Anyway, even though it is very tempting to declare inhibit a "deeper" state of runtime suspend maybe you are right and inhibit should really be separate from PM and drivers would have to sort out all the possible state permutations.

Considering input devices:

input_open(): check if device is inhibited, if so do nothing. Otherwise try waking up itself and parent (via pm_runtime_get_sync() on itself), this will
power up the device. Do additional configuration if needed.

input_close(): check if device is inhibited, if not do pm_runtime_put (_sync? to make sure we power off properly and not leave device up and running? or
should we power down manually not waiting for runtime PM)?

inhibit(): check if device is opened, if opened do pm_runtime_put_sync().

uninhibit(): if device is opened do pm_runtime_get_sync(), let runtime PM
bring up the device. Do additional config if needed -> very similar to
input_open(), different condition.

runtime_suspend(): power down the device. If not inhibited enable as wakeup
source.

runtime_resume(): power up the device if device is opened and not inhibited.
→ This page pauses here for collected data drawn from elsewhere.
Relaxed structures: P-3m1 TiTe2(0001) on R3m ZrCl2(0001)

3 cells of TiTe2(0001) on 4 of ZrCl2(0001), with [01-10] along [1-210]; the film is strained by +3.5% and +3.5% in the plane and −4.4% along its normal. The learned potential PET-MAD placed the film on the substrate, for up to three pairs of terminations. DFT then relaxed up to 6 Å on each side of the interface, with the rest of the substrate held and the rest of the film rigid, and the same atoms of each slab alone.

The interface (32 Cl, 12 Te, 6 Ti and 16 Zr atoms), relaxed in r2SCAN+rVV10:
66
Lattice="6.7778 0 0 -3.3889 5.8697 0 0 0 50.4" pbc="T T F"
Cl 1.695 0.977 7.237
Cl 5.084 0.977 7.237
Cl 0 3.912 7.237
Cl 3.389 3.912 7.237
Zr -0.001 0 8.955
Zr 3.388 0 8.955
Zr -1.695 2.935 8.955
Zr 1.694 2.935 8.955
Cl 1.695 0.978 10.668
Cl 5.083 0.978 10.668
Cl 0 3.913 10.668
Cl 3.389 3.913 10.668
Cl 0 0 13.692
Cl 3.389 0 13.692
Cl -1.694 2.935 13.692
Cl 1.694 2.935 13.692
Zr 0 1.957 15.406
Zr 3.389 1.957 15.406
Zr -1.694 4.891 15.406
Zr 1.694 4.891 15.406
Cl 0 0 17.12
Cl 3.389 0 17.12
Cl -1.694 2.935 17.12
Cl 1.694 2.935 17.12
Cl 0 1.957 20.166
Cl 3.389 1.957 20.166
Cl -1.694 4.891 20.166
Cl 1.694 4.891 20.166
Zr 1.694 0.978 21.88
Zr 5.083 0.978 21.88
Zr 0 3.913 21.88
Zr 3.389 3.913 21.88
Cl 0 1.957 23.594
Cl 3.389 1.957 23.594
Cl -1.694 4.891 23.594
Cl 1.694 4.891 23.594
Cl 1.7 0.983 26.619
Cl 5.09 0.983 26.62
Cl 0.007 3.916 26.62
Cl 3.397 3.915 26.621
Zr 0.003 0.002 28.333
Zr 3.396 0.003 28.333
Zr -1.686 2.938 28.338
Zr 1.701 2.942 28.334
Cl 1.696 0.983 30.021
Cl 5.088 0.98 30.049
Cl 0.009 3.92 30.047
Cl 3.4 3.914 30.047
Te 2.025 0.903 33.59
Te -1.373 2.862 33.561
Te 2.014 4.818 33.562
Ti -0.246 0.904 35.217
Ti 3.152 2.867 35.224
Ti -0.238 4.811 35.227
Te 4.28 0.907 36.856
Te 0.89 2.861 36.856
Te -2.5 4.822 36.856
Te 2.016 0.903 40.075
Te -1.373 2.859 40.075
Te 2.016 4.816 40.075
Ti -0.242 0.892 41.719
Ti 3.147 2.848 41.719
Ti -0.242 4.805 41.719
Te 4.276 0.904 43.364
Te 0.887 2.86 43.364
Te -2.502 4.817 43.364

The strained slab of P-3m1 TiTe2(0001) alone (12 Te and 6 Ti atoms), relaxed in r2SCAN+rVV10:
18
Lattice="6.7778 0 0 -3.3889 5.8697 0 0 0 23.04" pbc="T T F"
Te 2.02 0.904 6.58
Te -1.369 2.86 6.58
Te 2.02 4.817 6.58
Ti -0.238 0.906 8.232
Ti 3.151 2.863 8.232
Ti -0.238 4.819 8.232
Te 4.281 0.906 9.865
Te 0.892 2.863 9.865
Te -2.497 4.82 9.865
Te 2.022 0.906 13.029
Te -1.367 2.863 13.029
Te 2.022 4.819 13.029
Ti -0.237 0.895 14.674
Ti 3.152 2.852 14.674
Ti -0.237 4.809 14.674
Te 4.282 0.907 16.319
Te 0.893 2.864 16.319
Te -2.496 4.82 16.319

system_suspend(): check if device is opened, not inhibited and not in
runtimesuspend  already; power down.

system_resume(): power up the device if it is opened and not inhibited. I guess it's OK to wake up device that shoudl be runtime-PM-idle since it will
go to back sleep shortly.

Ugh.. This is complicated...

Seriously complicated. The compositor and/or X.org can handle most of that for input devices already. For the camera, you want the application to know that the device is present, but not usable, instead of making it vanish or rendering it unusable. And if you wanted to implement this in the kernel, even with the aid of a user-space daemon, you're still missing the most important part, the device
tagging.

Once you've tagged the devices which would need to be left alone when the lid is closed, or the laptop is in tablet mode, see if the problem can be solved within user-space alone. I'm fairly certain it wouldn't take too long to fix Xorg
or a state-of-the-art compositor to behave properly.

All I see right now is making it harder to write devices drivers with no real benefits.